You could also define your headers similarily to team_list
outside the loop, which leads to cleaner code.
Upvotes: 1
Reputation: 31
Another method would be to simply do it before the for loop so you do not have to check if already written.
import requests
import csv
from bs4 import BeautifulSoup
team_list={'yankees','redsox'}
with open('MLB_Active_Roster.csv', 'w', newline='') as fp:
f = csv.writer(fp)
f.writerow(['Name','ID','Number','Hand','Height','Weight','DOB','Team'])
for team in team_list:
do_your_bs4_and_parsing_stuff
with open('MLB_Active_Roster.csv', 'a', newline='') as fp:
f = csv.writer(fp)
f.writerows(zip(names, ids, number, handedness, height, weight, DOB, team))

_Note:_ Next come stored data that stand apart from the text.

Cl9 -0.00032 0.00008 0.00005
Cl10 0.00034 -0.00042 0.00013
Cl11 0.00034 0.00025 0.00099
Cl12 -0.00012 -0.00013 0.00044
Cl13 -0.00021 0.00079 0.00348
Cl14 0.00031 -0.00064 -0.00059
Cl15 0.00679 0.00693 -0.02188
Cl16 -0.00080 0.00010 -0.00015
Cl17 0.00007 0.00037 0.00108
Cl18 0.00020 -0.00004 0.00045
Cl19 0.00137 0.00090 -0.00082
Cl20 -0.00106 0.00039 -0.00033
Cl21 -0.00023 -0.00019 -0.00065
Cl22 0.00903 -0.09331 0.15269
Cl23 -0.00151 -0.00166 -0.00260
Cl24 -0.00736 0.00914 -0.00558
Se1 0.00065 -0.00019 0.00369

Cl23 moved by 0.01500 0.00001 0.00000
Be1 0.00143 0.00040 0.00073
Be2 0.00040 0.00056 -0.00074
Be3 0.00022 0.00021 -0.00155
Be4 0.00044 0.00051 -0.00036
Be5 -0.00118 0.00115 0.00032
Be6 -0.00127 0.00129 0.00066
Si1 0.21058 -0.03637 0.04404
Si2 -0.00184 -0.00059 -0.00169
Cl1 -0.00049 -0.00021 -0.00050
Cl2 0.00041 0.00057 -0.00061
Cl3 -0.00035 -0.00014 0.00002
Cl4 -0.00041 -0.00007 0.00011
Cl5 -0.00021 -0.00001 0.00002
Cl6 0.02223 -0.00813 -0.00637
Cl7 -0.00105 0.00178 0.00014
Cl8 0.00804 -0.00760 0.00921
Cl9 -0.00037 -0.00058 0.00075
Cl10 0.00040 -0.00051 0.00069
Cl11 0.00052 -0.00035 0.00036
Cl12 -0.00038 0.00019 0.00053
Cl13 0.00024 0.00051 -0.00002
Cl14 -0.00029 -0.00057 -0.00016
Cl15 0.00118 -0.00009 0.00050
Cl16 -0.00186 -0.00010 0.00085
Cl17 -0.00039 -0.00048 0.00048
Cl18 -0.00003 -0.00001 -0.00004
Cl19 0.00082 -0.00099 -0.00032
Cl20 0.00045 -0.00036 -0.00042
Cl21 0.02252 0.00775 0.00622
Cl22 0.00058 -0.00001 0.00067
Cl23 -0.26245 0.04296 -0.05235
Cl24 0.00049 -0.00021 -0.00031
Se1 0.00160 -0.00051 -0.00087

Cl23 moved by -0.01500 -0.00001 0.00000
Be1 -0.00097 -0.00026 -0.00152
Be2 0.00018 0.00031 0.00055
Be3 0.00037 -0.00004 -0.00015
Be4 -0.00014 0.00017 0.00036
Be5 0.00134 -0.00105 0.00004
Be6 0.00152 -0.00078 0.00007
Si1 -0.22715 0.03964 -0.04848
Si2 0.00042 0.00150 0.00154
Cl1 0.00012 0.00009 0.00045
Cl2 -0.00021 -0.00069 0.00028
Cl3 0.00063 -0.00005 -0.00025
Cl4 -0.00050 0.00027 0.00057
Cl5 0.00105 0.00029 -0.00084
Cl6 -0.02162 0.00784 0.00580
Cl7 -0.00088 0.00191 0.00023
Cl8 -0.00848 0.00709 -0.00846
Cl9 -0.00046 -0.00031 0.00008
Cl10 0.00035 -0.00021 -0.00011
Cl11 0.00046 -0.00036 0.00004
Cl12 -0.00029 0.00014 -0.00013
Cl13 -0.00005 -0.00064 -0.00081
Cl14 0.00007 -0.00048 -0.00002
Cl15 0.00124 -0.00055 -0.00038
Cl16 0.00165 0.00107 0.00170
Cl17 -0.00021 0.00004 0.00004
Cl18 -0.00005 0.00031 -0.00016
Cl19 -0.00015 0.00075 -0.00010
Cl20 -0.00118 0.00035 0.00038
Cl21 -0.02241 -0.00710 -0.00660
Cl22 -0.00021 -0.00067 -0.00053
Cl23 0.27854 -0.04652 0.05689
Cl24 -0.00074 -0.00019 -0.00040
Se1 -0.00224 -0.00186 -0.00009

Cl23 moved by 0.00272 0.01475 0.00000
Be1 -0.00004 -0.00108 -0.00028
Be2 0.00038 0.00024 -0.00023
Be3 0.00033 0.00001 -0.00069
Be4 0.00023 0.00032 0.00012
Be5 0.00058 0.00011 0.00043
Be6 -0.00001 -0.00092 0.00008
Si1 0.00466 0.02129 -0.00155
Si2 -0.00054 0.00120 -0.00045
Cl1 0.00037 0.00302 0.00095
Cl2 0.00096 0.00301 -0.00078
Cl3 0.00011 0.00003 0.00004
Cl4 -0.00059 0.00031 0.00051
Cl5 0.00018 -0.00005 -0.00036
Cl6 -0.00594 -0.00253 0.00230
Cl7 -0.00097 0.00177 0.00016
Cl8 -0.01033 0.00130 -0.00725
Cl9 -0.00043 -0.00039 0.00039
Cl10 0.00039 -0.00024 0.00024
Cl11 0.00047 -0.00037 0.00013
Cl12 -0.00035 0.00015 0.00015
Cl13 0.00004 -0.00030 -0.00075
Cl14 -0.00024 -0.00059 -0.00001
Cl15 0.00115 -0.00040 0.00015
Cl16 -0.00020 0.00067 0.00092
Cl17 -0.00041 -0.00026 0.00028
Cl18 -0.00013 0.00020 -0.00026
Cl19 0.00014 0.00270 -0.00109
Cl20 -0.00044 0.00004 0.00000
Cl21 0.01700 0.00354 0.00564
Cl22 0.00026 0.00064 0.00180
Cl23 -0.00658 -0.03216 0.00028
Cl24 -0.00013 -0.00026 -0.00029
Se1 0.00006 -0.00099 -0.00059

Cl23 moved by -0.00272 -0.01475 0.00000
Be1 0.00053 0.00122 -0.00051
Be2 0.00019 0.00063 0.00003
Be3 0.00026 0.00017 -0.00101
Be4 0.00007 0.00036 -0.00011
Be5 -0.00045 -0.00001 -0.00006
Be6 0.00023 0.00143 0.00065
Si1 -0.00268 -0.02203 0.00199
Si2 -0.00091 -0.00033 0.00028
Cl1 -0.00074 -0.00324 -0.00106
Cl2 -0.00072 -0.00302 0.00042
Cl3 0.00017 -0.00021 -0.00027
Cl4 -0.00032 -0.00012 0.00018
Cl5 0.00066 0.00033 -0.00045
Cl6 0.00697 0.00189 -0.00310
Cl7 -0.00097 0.00192 0.00022
Cl8 0.00989 -0.00197 0.00808
Cl9 -0.00040 -0.00051 0.00044
Cl10 0.00036 -0.00048 0.00034
Cl11 0.00051 -0.00034 0.00027
Cl12 -0.00032 0.00018 0.00025
Cl13 0.00017 0.00020 -0.00004
Cl14 0.00001 -0.00046 -0.00017
Cl15 0.00127 -0.00023 -0.00002
Cl16 0.00000 0.00030 0.00161
Cl17 -0.00019 -0.00017 0.00022
Cl18 0.00005 0.00010 0.00006
Cl19 0.00055 -0.00310 0.00072
Cl20 -0.00029 -0.00005 -0.00006
Cl21 -0.01677 -0.00264 -0.00589
Cl22 0.00013 -0.00127 -0.00159
Cl23 0.00353 0.03296 -0.00065
Cl24 -0.00010 -0.00014 -0.00041
Se1 -0.00069 -0.00138 -0.00036

Cl23 moved by 0.00064 0.00328 0.01462
Be1 0.00026 -0.00004 0.00025
Be2 0.00014 0.00065 -0.00072
Be3 0.00020 0.00020 -0.00174
Be4 0.00008 0.00014 -0.00045
Be5 -0.00029 0.00014 0.00055
Be6 0.00004 0.00039 0.00160
Si1 0.04549 -0.00552 0.03327
Si2 -0.00113 0.00016 -0.00221
Cl1 -0.00005 0.00179 0.00045
Cl2 0.00017 -0.00019 -0.00084
Cl3 -0.00005 -0.00013 -0.00006
Cl4 -0.00024 0.00007 0.00036
Cl5 0.00010 0.00007 -0.00021
Cl6 -0.01175 0.00427 0.00000
Cl7 -0.00107 0.00210 0.00025
Cl8 0.01143 -0.00896 0.00509
Cl9 -0.00035 -0.00058 0.00082
Cl10 0.00045 -0.00057 0.00067
Cl11 0.00054 -0.00031 0.00051
Cl12 -0.00037 0.00026 0.00055
Cl13 -0.00003 0.00032 0.00270
Cl14 -0.00053 -0.00075 0.00052
Cl15 0.00100 0.00005 0.00101
Cl16 -0.00027 0.00062 0.00437
Cl17 -0.00026 -0.00016 0.00020
Cl18 0.00005 0.00028 -0.00006
Cl19 0.00052 -0.00097 -0.00046
Cl20 -0.00024 0.00000 -0.00045
Cl21 0.01169 0.00427 -0.00138
Cl22 0.00031 0.00092 0.00274
Cl23 -0.05581 0.00316 -0.04503
Cl24 0.00016 -0.00025 -0.00016
Se1 -0.00021 -0.00145 -0.00216

Cl23 moved by -0.00064 -0.00328 -0.01462
Be1 0.00022 0.00017 -0.00103
Be2 0.00044 0.00022 0.00052
Be3 0.00039 -0.00003 0.00003
Be4 0.00022 0.00054 0.00044
Be5 0.00041 -0.00004 -0.00018
Be6 0.00019 0.00012 -0.00083
Si1 -0.04456 0.00513 -0.03242
Si2 -0.00034 0.00071 0.00204
Cl1 -0.00031 -0.00198 -0.00054
Cl2 0.00003 0.00005 0.00051
Cl3 0.00033 -0.00006 -0.00016
Cl4 -0.00067 0.00012 0.00032
Cl5 0.00074 0.00022 -0.00060
Cl6 0.01268 -0.00482 -0.00082
Cl7 -0.00086 0.00160 0.00012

You can also open the document just once instead of three times as well
import requests
import csv
from bs4 import BeautifulSoup
team_list={'yankees','redsox'}
with open('MLB_Active_Roster.csv', 'w', newline='') as fp:
f = csv.writer(fp)
f.writerow(['Name','ID','Number','Hand','Height','Weight','DOB','Team'])
for team in team_list:
do_your_bs4_and_parsing_stuff
f.writerows(zip(names, ids, number, handedness, height, weight, DOB, team))
Upvotes: 2
Reputation: 5942
Using a variable to check if header is added or not may be helpful. If header added it will not add second times
header_added = False
for team in team_list:
do_some stuff
with open('MLB_Active_Roster.csv', 'a', newline='') as fp:
f = csv.writer(fp)
if not header_added:
f.writerow(['Name','ID','Number','Hand','Height','Weight','DOB','Team'])
header_added = True
f.writerows(zip(names, ids, number, handedness, height, weight, DOB, team))
Upvotes: 3